URL copy and paste

April 14, 2010

The URL bar ("omnibox"), despite its appearance, is a weird hybrid of a text box and something else. IP addresses are what computers understand while words (search terms) are what humans understand. The omnibox attempts to span the two simultaneously, transiently switching between searches and URLs, prefetching DNS as you type.

Here's an interesting instance of this tension. Load a URL that contains some Japanese text as a query parameter. (Don't speak Japanese? Here's an example that would come up — a Google search for some Japanese text.) The URL bar shows the text as you'd expect, despite it heading to the server as a bunch of percent-escaped bytes. So what happens when you try to copy and paste this URL?

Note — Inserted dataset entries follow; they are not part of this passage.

Relaxed crystal structures

Ga7B3 (P-3m1), relaxed in r2SCAN:
{"group": "P-3m1", "cell": {"a": 2.858, "c": 20.899}, "sites": [["Ga", "1a", 0, 0, 0], ["Ga", "2c", 0, 0, 0.1265], ["Ga", "2d", "1/3", "2/3", 0.2416], ["Ga", "2d", "1/3", "2/3", 0.3688], ["B", "1b", 0, 0, 0.5], ["B", "2d", "1/3", "2/3", 0.4748]]}

Ga7B3 (P-3), relaxed in r2SCAN:
{"group": "P-3", "cell": {"a": 5.019, "c": 54.765}, "sites": [["B", "6g", 0.4506, 0.5495, 0.0131], ["B", "6g", 0.5276, 0.4724, 0.0436], ["B", "6g", 0.1389, 0.8612, 0.0325], ["B", "6g", 0.2166, 0.7836, 0.0624], ["Ga", "6g", 0.1641, 0.8363, 0.1002], ["Ga", "2d", "2/3", "1/3", 0.1211], ["Ga", "2c", 0, 0, 0.1703], ["Ga", "2d", "1/3", "2/3", 0.1696], ["Ga", "2d", "2/3", "1/3", 0.1668], ["Ga", "6g", 0.3407, 0.0062, 0.2127], ["Ga", "6g", 0.667, -0.0008, 0.2563], ["Ga", "2c", 0, 0, 0.3001], ["Ga", "2d", "1/3", "2/3", 0.3003], ["Ga", "2d", "2/3", "1/3", 0.3013], ["Ga", "6g", 0.3313, -0.0016, 0.345], ["Ga", "6g", 0.6665, 0.0003, 0.3893], ["Ga", "2c", 0, 0, 0.4335], ["Ga", "2d", "1/3", "2/3", 0.4333], ["Ga", "2d", "2/3", "1/3", 0.4331], ["Ga", "6g", 0.3343, 0.0008, 0.4778]]}

Ga7B3 (R-3m), relaxed in r2SCAN:
{"group": "R-3m", "cell": {"a": 5.162, "c": 176.285}, "sites": [["B", "18h", 0.551, 0.449, 0.004], ["B", "18h", 0.4761, 0.5239, 0.0135], ["B", "18h", 0.8576, 0.1424, 0.01], ["B", "18h", 0.7812, 0.2188, 0.0193], ["Ga", "18h", 0.8368, 0.1632, 0.031], ["Ga", "18h", 0.8333, 0.1667, 0.0572], ["Ga", "18h", 0.8333, 0.1667, 0.0719], ["Ga", "18h", 0.8333, 0.1667, 0.098], ["Ga", "18h", 0.8333, 0.1667, 0.1128], ["Ga", "18h", 0.8333, 0.1667, 0.1389], ["Ga", "18h", 0.8333, 0.1667, 0.1536], ["Ga", "6c", 0, 0, 0.3704], ["Ga", "6c", 0, 0, 0.3844], ["Ga", "6c", 0, 0, 0.4112], ["Ga", "6c", 0, 0, 0.4253], ["Ga", "6c", 0, 0, 0.4521], ["Ga", "6c", 0, 0, 0.4662], ["Ga", "6c", 0, 0, 0.493]]}

Ga (P6/mmm), relaxed in r2SCAN:
{"group": "P6/mmm", "cell": {"a": 5.288, "c": 7.053}, "sites": [["Ga", "6i", 0.5, 0, 0.3151], ["Ga", "2e", 0, 0, 0.1764]]}

Ga7B3 (C2/m), relaxed in r2SCAN:
{"group": "C2/m", "cell": {"a": 7.923, "b": 4.784, "c": 69.09, "beta": 89.49}, "sites": [["B", "4i", 0.4548, 0, 0.0108], ["B", "8j", 0.2714, 0.1795, 0.0107], ["B", "4i", 0.5322, 0, 0.0345], ["B", "8j", 0.2306, 0.2959, 0.0353], ["B", "4i", 0.1313, 0, 0.0262], ["B", "8j", 0.4323, 0.2955, 0.026], ["B", "4i", 0.2073, 0, 0.0504], ["B", "8j", 0.3937, 0.1791, 0.05], ["Ga", "4i", 0.2341, 0, 0.0979], ["Ga", "8j", 0.5003, 0.2555, 0.0776], ["Ga", "4i", 0.6825, 0, 0.1155], ["Ga", "4i", 0.3854, 0, 0.1304], ["Ga", "4i", 0.869, 0, 0.149], ["Ga", "4i", 0.1755, 0, 0.1597], ["Ga", "4i", 0.6774, 0, 0.1806], ["Ga", "4i", 0.3674, 0, 0.1907], ["Ga", "4i", 0.8671, 0, 0.2118], ["Ga", "4i", 0.1752, 0, 0.2221], ["Ga", "4i", 0.6741, 0, 0.2433], ["Ga", "4i", 0.3642, 0, 0.2535], ["Ga", "4i", 0.8627, 0, 0.2746], ["Ga", "4i", 0.171, 0, 0.2849], ["Ga", "4i", 0.6694, 0, 0.306], ["Ga", "4i", 0.3593, 0, 0.3163], ["Ga", "4i", 0.858, 0, 0.3375], ["Ga", "4i", 0.1664, 0, 0.3479], ["Ga", "4i", 0.6646, 0, 0.3689], ["Ga", "4i", 0.3546, 0, 0.3793], ["Ga", "4i", 0.853, 0, 0.4004], ["Ga", "4i", 0.1615, 0, 0.4107], ["Ga", "4i", 0.6599, 0, 0.4319], ["Ga", "4i", 0.3497, 0, 0.4422], ["Ga", "4i", 0.8482, 0, 0.4633], ["Ga", "4i", 0.1566, 0, 0.4737], ["Ga", "4i", 0.655, 0, 0.4948]]}

Ga7B3 (C2/m), relaxed in r2SCAN:
{"group": "C2/m", "cell": {"a": 7.891, "b": 4.751, "c": 69.891, "beta": 87.03}, "sites": [["B", "4i", 0.4502, 0, 0.0107], ["B", "8j", 0.2668, 0.1794, 0.0106], ["B", "4i", 0.5173, 0, 0.0348], ["B", "8j", 0.2156, 0.2955, 0.0347], ["B", "4i", 0.1192, 0, 0.0256], ["B", "8j", 0.4215, 0.2944, 0.0257], ["B", "4i", 0.1849, 0, 0.0499], ["B", "8j", 0.372, 0.1823, 0.0501], ["Ga", "4i", 0.9523, 0, 0.0682], ["Ga", "4i", 0.2156, 0, 0.0882], ["Ga", "4i", 0.8042, 0, 0.1015], ["Ga", "4i", 0.4857, 0, 0.1145], ["Ga", "4i", 0.9581, 0, 0.1336], ["Ga", "4i", 0.2631, 0, 0.1449], ["Ga", "4i", 0.7593, 0, 0.1649], ["Ga", "4i", 0.4442, 0, 0.1758], ["Ga", "4i", 0.9351, 0, 0.1962], ["Ga", "4i", 0.2397, 0, 0.2069], ["Ga", "4i", 0.7303, 0, 0.2276], ["Ga", "4i", 0.4158, 0, 0.238], ["Ga", "4i", 0.9064, 0, 0.2588], ["Ga", "4i", 0.2112, 0, 0.2692], ["Ga", "4i", 0.7012, 0, 0.2901], ["Ga", "4i", 0.3867, 0, 0.3005], ["Ga", "4i", 0.8782, 0, 0.3213], ["Ga", "4i", 0.1826, 0, 0.3318], ["Ga", "4i", 0.6728, 0, 0.3526], ["Ga", "4i", 0.3582, 0, 0.363], ["Ga", "4i", 0.8491, 0, 0.3838], ["Ga", "4i", 0.1538, 0, 0.3943], ["Ga", "4i", 0.6443, 0, 0.415], ["Ga", "4i", 0.3298, 0, 0.4256], ["Ga", "4i", 0.817, 0, 0.4464], ["Ga", "4i", 0.1215, 0, 0.4568], ["Ga", "4i", 0.6048, 0, 0.4766], ["Ga", "4i", 0.2919, 0, 0.4885]]}

Ga7B3 (P21/m), relaxed in r2SCAN:
{"group": "P2_1/m", "cell": {"a": 4.749, "b": 4.647, "c": 59.457, "beta": 87.66}, "sites": [["B", "2e", 0.561, 0.25, 0.0309], ["B", "2e", 0.894, 0.25, 0.0297], ["B", "4f", 0.4007, 0.0692, 0.0101], ["B", "4f", 0.0646, 0.0694, 0.0511], ["B", "2e", 0.3793, 0.25, 0.0558], ["B", "2e", 0.0938, 0.25, 0.0044], ["B", "4f", 0.0792, 0.5533, 0.0217], ["B", "4f", 0.3838, 0.5664, 0.0384], ["Ga", "2e", 1.0271, 0.75, 0.0775], ["Ga", "2e", 0.7104, 0.25, 0.0771], ["Ga", "2e", 0.2813, 0.75, 0.1143], ["Ga", "2e", 0.6151, 0.25, 0.1182], ["Ga", "2e", 0.7783, 0.75, 0.1394], ["Ga", "2e", 1.1041, 0.25, 0.1389], ["Ga", "2e", 0.5671, 0.75, 0.1789], ["Ga", "2e", 0.2578, 0.25, 0.1788], ["Ga", "2e", 1.0566, 0.75, 0.2014], ["Ga", "2e", 0.7458, 0.25, 0.2011], ["Ga", "2e", 0.2272, 0.75, 0.241], ["Ga", "2e", 0.5373, 0.25, 0.2409], ["Ga", "2e", 0.7152, 0.75, 0.2634], ["Ga", "2e", 1.0256, 0.25, 0.2634], ["Ga", "2e", 0.5057, 0.75, 0.3031], ["Ga", "2e", 0.1959, 0.25, 0.3031], ["Ga", "2e", 0.9945, 0.75, 0.3254], ["Ga", "2e", 0.6844, 0.25, 0.3253], ["Ga", "2e", 0.1638, 0.75, 0.3651], ["Ga", "2e", 0.4737, 0.25, 0.3651], ["Ga", "2e", 0.6523, 0.75, 0.3873], ["Ga", "2e", 0.9624, 0.25, 0.3873], ["Ga", "2e", 0.4421, 0.75, 0.427], ["Ga", "2e", 0.1328, 0.25, 0.4271], ["Ga", "2e", 0.9306, 0.75, 0.4492], ["Ga", "2e", 0.6215, 0.25, 0.4492], ["Ga", "2e", 0.1006, 0.75, 0.4889], ["Ga", "2e", 0.4107, 0.25, 0.4889]]}

Ga9B4 (C2/m), no spin, relaxed in r2SCAN:
{"group": "C2/m", "cell": {"a": 7.885, "b": 4.771, "c": 67.338, "beta": 87.61}, "sites": [["B", "4i", 0.4511, 0, 0.0111], ["B", "8j", 0.2676, 0.179, 0.0109], ["B", "4i", 0.5204, 0, 0.0361], ["B", "8j", 0.2184, 0.2948, 0.036], ["B", "4i", 0.1211, 0, 0.0265], ["B", "8j", 0.4237, 0.2936, 0.0267], ["B", "4i", 0.1889, 0, 0.0517], ["B", "8j", 0.3762, 0.1818, 0.052], ["Ga", "4i", 0.9574, 0, 0.0707], ["Ga", "4i", 0.2194, 0, 0.0918], ["Ga", "4i", 0.8106, 0, 0.1051], ["Ga", "4i", 0.4914, 0, 0.1184], ["Ga", "4i", 0.9683, 0, 0.1384], ["Ga", "4i", 0.2746, 0, 0.1502], ["Ga", "4i", 0.7728, 0, 0.1709], ["Ga", "4i", 0.4584, 0, 0.1822], ["Ga", "4i", 0.9501, 0, 0.2034], ["Ga", "4i", 0.2561, 0, 0.2143], ["Ga", "4i", 0.7481, 0, 0.2357], ["Ga", "4i", 0.4349, 0, 0.2466], ["Ga", "4i", 0.9272, 0, 0.268], ["Ga", "4i", 0.2332, 0, 0.2788], ["Ga", "4i", 0.725, 0, 0.3004], ["Ga", "4i", 0.4113, 0, 0.3111], ["Ga", "4i", 0.9032, 0, 0.3328], ["Ga", "4i", 0.2096, 0, 0.3435], ["Ga", "4i", 0.7016, 0, 0.3652], ["Ga", "4i", 0.3876, 0, 0.3759], ["Ga", "4i", 0.8805, 0, 0.3975], ["Ga", "4i", 0.1864, 0, 0.4083], ["Ga", "4i", 0.6794, 0, 0.4298], ["Ga", "4i", 0.3657, 0, 0.4406], ["Ga", "4i", 0.8581, 0, 0.4622], ["Ga", "4i", 0.1642, 0, 0.473], ["Ga", "4i", 0.6568, 0, 0.4946]]}

Ga7B3 (C2/m), relaxed in r2SCAN:
{"group": "C2/m", "cell": {"a": 8.142, "b": 4.737, "c": 69.199, "beta": 92.65}, "sites": [["B", "4i", 0.7341, 0, 0.05], ["B", "4i", 0.9415, 0, 0.0092], ["B", "8j", 0.6728, 0.1766, 0.0289], ["B", "8j", 1.0006, 0.1759, 0.0301], ["B", "4i", 0.9445, 0, 0.0513], ["B", "4i", 0.7292, 0, 0.0079], ["B", "8j", 0.8351, 0.2987, 0.0163], ["B", "8j", 0.839, 0.3091, 0.0425], ["Ga", "4i", 0.5344, 0, 0.0671], ["Ga", "4i", 1.0228, 0, 0.0817], ["Ga", "4i", 0.4491, 0, 0.1023], ["Ga", "4i", 0.1578, 0, 0.1147], ["Ga", "4i", 0.6548, 0, 0.1333], ["Ga", "4i", 0.965, 0, 0.1441], ["Ga", "4i", 0.4752, 0, 0.1642], ["Ga", "4i", 0.1746, 0, 0.1751], ["Ga", "4i", 0.6783, 0, 0.1955], ["Ga", "4i", 0.9896, 0, 0.2059], ["Ga", "4i", 0.498, 0, 0.2268], ["Ga", "4i", 0.1953, 0, 0.2373], ["Ga", "4i", 0.7027, 0, 0.2582], ["Ga", "4i", 0.014, 0, 0.2685], ["Ga", "4i", 0.5224, 0, 0.2896], ["Ga", "4i", 0.219, 0, 0.2999], ["Ga", "4i", 0.7277, 0, 0.3209], ["Ga", "4i", 0.0389, 0, 0.3312], ["Ga", "4i", 0.5469, 0, 0.3523], ["Ga", "4i", 0.2437, 0, 0.3626], ["Ga", "4i", 0.7522, 0, 0.3837], ["Ga", "4i", 0.0632, 0, 0.394], ["Ga", "4i", 0.5724, 0, 0.415], ["Ga", "4i", 0.269, 0, 0.4253], ["Ga", "4i", 0.7734, 0, 0.4464], ["Ga", "4i", 0.0843, 0, 0.4565], ["Ga", "4i", 0.5856, 0, 0.4766], ["Ga", "4i", 0.2852, 0, 0.488]]}

Ga7B3 (Fm-3), relaxed in r2SCAN:
{"group": "Fm-3", "cell": {"a": 13.568}, "sites": [["B", "48h", 0, 0.065, 0.1071], ["Ga", "48h", 0, 0.1543, 0.2411], ["Ga", "32f", 0.1778, 0.1778, 0.1778], ["Ga", "32f", 0.3989, 0.3989, 0.3989]]}

Ga7B3 (Im-3), relaxed in r2SCAN:
{"group": "Im-3", "cell": {"a": 10.74}, "sites": [["B", "24g", 0, 0.081, 0.1327], ["Ga", "24g", 0, 0.1519, 0.3179], ["Ga", "24g", 0, 0.3798, 0.2042], ["Ga", "8c", 0.25, 0.25, 0.25]]}

Ga7B3 (P-1), relaxed in r2SCAN:
{"group": "P-1", "cell": {"a": 4.804, "b": 4.648, "c": 59.115, "alpha": 87.73, "beta": 89.88, "gamma": 89.79}, "sites": [["B", "2i", 0.5763, 0.2341, 0.0311], ["B", "2i", 0.9073, 0.2359, 0.0297], ["B", "2i", 0.4052, 0.0644, 0.0101], ["B", "2i", 0.4049, 0.4255, 0.0101], ["B", "2i", 0.0893, 0.0451, 0.0511], ["B", "2i", 0.0881, 0.4054, 0.051], ["B", "2i", 0.4037, 0.2222, 0.0562], ["B", "2i", 0.0973, 0.2485, 0.0043], ["B", "2i", 0.0905, 0.5425, 0.0217], ["B", "2i", 0.0917, 0.9372, 0.0217], ["B", "2i", 0.3999, 0.5469, 0.0385], ["B", "2i", 0.401, 0.9145, 0.0385], ["Ga", "2i", 0.0471, 0.7125, 0.0766], ["Ga", "2i", 0.7413, 0.2122, 0.0779], ["Ga", "2i", 0.8626, 0.1911, 0.1187], ["Ga", "2i", 0.1893, 0.6844, 0.1168], ["Ga", "2i", 0.6815, 0.6853, 0.1395], ["Ga", "2i", 0.3522, 0.1732, 0.1397], ["Ga", "2i", 0.759, 0.5681, 0.1808], ["Ga", "2i", 0.2599, 0.2525, 0.1807], ["Ga", "2i", 0.7602, 0.0568, 0.2027], ["Ga", "2i", 0.2552, 0.7422, 0.2027], ["Ga", "2i", 0.7577, 0.2253, 0.2426], ["Ga", "2i", 0.2574, 0.5342, 0.2426], ["Ga", "2i", 0.7555, 0.7139, 0.2647], ["Ga", "2i", 0.2561, 0.0233, 0.2647], ["Ga", "2i", 0.7555, 0.5006, 0.3046], ["Ga", "2i", 0.2554, 0.1962, 0.3045], ["Ga", "2i", 0.7543, 0.99, 0.3264], ["Ga", "2i", 0.2545, 0.6847, 0.3264], ["Ga", "2i", 0.7534, 0.1658, 0.3663], ["Ga", "2i", 0.2537, 0.4691, 0.3663], ["Ga", "2i", 0.7531, 0.6548, 0.388], ["Ga", "2i", 0.2525, 0.9583, 0.388], ["Ga", "2i", 0.7515, 0.4376, 0.4278], ["Ga", "2i", 0.252, 0.1346, 0.4278], ["Ga", "2i", 0.7512, 0.9267, 0.4494], ["Ga", "2i", 0.2512, 0.6239, 0.4494], ["Ga", "2i", 0.7504, 0.1039, 0.4893], ["Ga", "2i", 0.25, 0.4068, 0.4892]]}

Ga7B3 (P21/m), relaxed in r2SCAN:
{"group": "P2_1/m", "cell": {"a": 4.819, "b": 4.687, "c": 59.909, "beta": 92.22}, "sites": [["Ga", "2e", 0.0028, 0.25, 0.1973], ["Ga", "2e", 0.023, 0.25, 0.239], ["Ga", "2e", 0.0646, 0.25, 0.3219], ["Ga", "2e", 0.0742, 0.25, 0.3636], ["Ga", "2e", 0.2451, 0.25, 0.6365], ["Ga", "2e", 0.2501, 0.25, 0.6781], ["Ga", "2e", 0.2924, 0.25, 0.761], ["Ga", "2e", 0.3126, 0.25, 0.8027], ["Ga", "2e", 0.3522, 0.25, 0.8856], ["Ga", "2e", 0.3723, 0.25, 0.9274], ["Ga", "2e", 0.4126, 0.25, 0.0103], ["Ga", "2e", 0.4325, 0.25, 0.0521], ["Ga", "2e", 0.4725, 0.25, 0.1349], ["Ga", "2e", 0.4928, 0.25, 0.1767], ["Ga", "2e", 0.5329, 0.25, 0.2596], ["Ga", "2e", 0.5543, 0.25, 0.3014], ["Ga", "2e", 0.5775, 0.25, 0.3833], ["Ga", "2e", 0.5857, 0.25, 0.5753], ["Ga", "2e", 0.718, 0.25, 0.4234], ["Ga", "2e", 0.7419, 0.25, 0.6149], ["Ga", "2e", 0.76, 0.25, 0.6987], ["Ga", "2e", 0.7826, 0.25, 0.7404], ["Ga", "2e", 0.8226, 0.25, 0.8233], ["Ga", "2e", 0.8424, 0.25, 0.8651], ["Ga", "2e", 0.8822, 0.25, 0.948], ["Ga", "2e", 0.9026, 0.25, 0.9897], ["Ga", "2e", 0.9424, 0.25, 0.0726], ["Ga", "2e", 0.9626, 0.25, 0.1144], ["B", "2e", 0.0682, 0.25, 0.4446], ["B", "2e", 0.4001, 0.25, 0.4958], ["B", "2e", 0.5778, 0.25, 0.4708], ["B", "2e", 0.908, 0.25, 0.4694], ["B", "4f", 0.081, 0.566, 0.4621], ["B", "4f", 0.09, 0.0702, 0.4901], ["B", "4f", 0.3853, 0.0707, 0.4497], ["B", "4f", 0.3977, 0.5517, 0.4787]]}

Ga (Cmcm), relaxed in r2SCAN:
{"group": "Cmcm", "cell": {"a": 7.627, "b": 4.63, "c": 4.536}, "sites": [["Ga", "8g", 0.1629, 0.1684, 0.25]]}

Ga7B3 (C2/m), relaxed in r2SCAN:
{"group": "C2/m", "cell": {"a": 120.49, "b": 4.622, "c": 4.807, "beta": 90.09}, "sites": [["Ga", "4i", 0.0099, 0, 0.0878], ["Ga", "4i", 0.0208, 0, 0.5895], ["Ga", "4i", 0.0415, 0, 0.5894], ["Ga", "4i", 0.052, 0, 0.0914], ["Ga", "4i", 0.0727, 0, 0.0928], ["Ga", "4i", 0.0832, 0, 0.5925], ["Ga", "4i", 0.1039, 0, 0.5941], ["Ga", "4i", 0.1143, 0, 0.0944], ["Ga", "4i", 0.135, 0, 0.0957], ["Ga", "4i", 0.1454, 0, 0.5974], ["Ga", "4i", 0.1661, 0, 0.5989], ["Ga", "4i", 0.1762, 0, 0.1023], ["Ga", "4i", 0.197, 0, 0.1098], ["Ga", "4i", 0.2079, 0, 0.6238], ["Ga", "4i", 0.2877, 0, 0.055], ["Ga", "4i", 0.3016, 0, 0.5666], ["Ga", "4i", 0.3225, 0, 0.5737], ["Ga", "4i", 0.3336, 0, 0.0794], ["Ga", "4i", 0.3544, 0, 0.0846], ["Ga", "4i", 0.3649, 0, 0.5848], ["Ga", "4i", 0.3857, 0, 0.5855], ["Ga", "4i", 0.3961, 0, 0.0855], ["Ga", "4i", 0.4168, 0, 0.0866], ["Ga", "4i", 0.4273, 0, 0.5874], ["Ga", "4i", 0.448, 0, 0.5875], ["Ga", "4i", 0.4585, 0, 0.0862], ["Ga", "4i", 0.4792, 0, 0.088], ["Ga", "4i", 0.4901, 0, 0.5871], ["B", "4i", 0.2224, 0, 0.396], ["B", "4i", 0.2347, 0, 0.5748], ["B", "4i", 0.2353, 0, 0.9067], ["B", "4i", 0.2479, 0, 0.0964], ["B", "8j", 0.2253, 0.1845, 0.0886], ["B", "8j", 0.2311, 0.3163, 0.4002], ["B", "8j", 0.2394, 0.3036, 0.0915], ["B", "8j", 0.245, 0.1809, 0.4058]]}

Ga7B3 (R-3), relaxed in r2SCAN:
{"group": "R-3", "cell": {"a": 8.751, "c": 58.942}, "sites": [["Ga", "6c", 0, 0, 0.0808], ["Ga", "6c", 0, 0, 0.1249], ["Ga", "6c", 0, 0, 0.1983], ["Ga", "6c", 0, 0, 0.3062], ["Ga", "18f", 0.0023, 0.4898, 0.4481], ["Ga", "18f", 0.0038, 0.5005, 0.9576], ["Ga", "18f", 0.0034, 0.713, 0.5862], ["Ga", "18f", 0.0113, 0.5201, 0.1179], ["Ga", "18f", 0.0143, 0.3084, 0.5864], ["Ga", "18f", 0.0139, 0.5098, 0.6183], ["Ga", "18f", 0.0179, 0.8103, 0.8405], ["Ga", "18f", 0.0946, 0.1933, 0.6503], ["B", "18f", 0.0498, 0.9157, 0.477], ["B", "18f", 0.0664, 0.9316, 0.9772], ["B", "18f", 0.0785, 0.8628, 0.5052], ["B", "18f", 0.1069, 0.8905, 0.0054]]}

Well, there are two use cases for copy and paste. If I select a word out of my URL bar and paste it into this post, I expect the word to come through — the human interpretation of the URL. But then if I want to share this URL with a friend, I want to select the entire URL and paste it in its machine-readable form, with the escapes — the machine interpretation of the URL.

So that is what we do: selecting portions of the URL copies it in the human-readable form, while selecting the entire URL copies it in its underlying machine representation. This seemed entirely crazy to me when I first learned about it but I had never noticed it until it was pointed out to me and I confirmed Firefox does it too.

(Why not just always use the human-readable form everywhere? I dunno. I guess you'd need to mandate UTF-8 only, otherwise it'd be unclear what sequence of bytes a given string of Unicode produces, which I think is probably ok because that's what browsers currently assume; but even then I worry about normalization forms and sites that use non-UTF-8 byte strings in their query parameters. I wonder what we and other browsers do with Big5 in a URL?)

This is the reason I'm not too concerned with the news we're dropping the http:// prefix from URLs using that protocol. It's already what browsers assume on input from an unprefixed URL, since users never type them anyway (though our Strict Transport Security has allowed sites to opt into HTTPS instead). And copy and paste should work as before since we're already doing special behavior for it. (What about X selections? The fact that they currently behave differently is just a bug, nothing more. I'm a little surprised it's not going down the same code path.)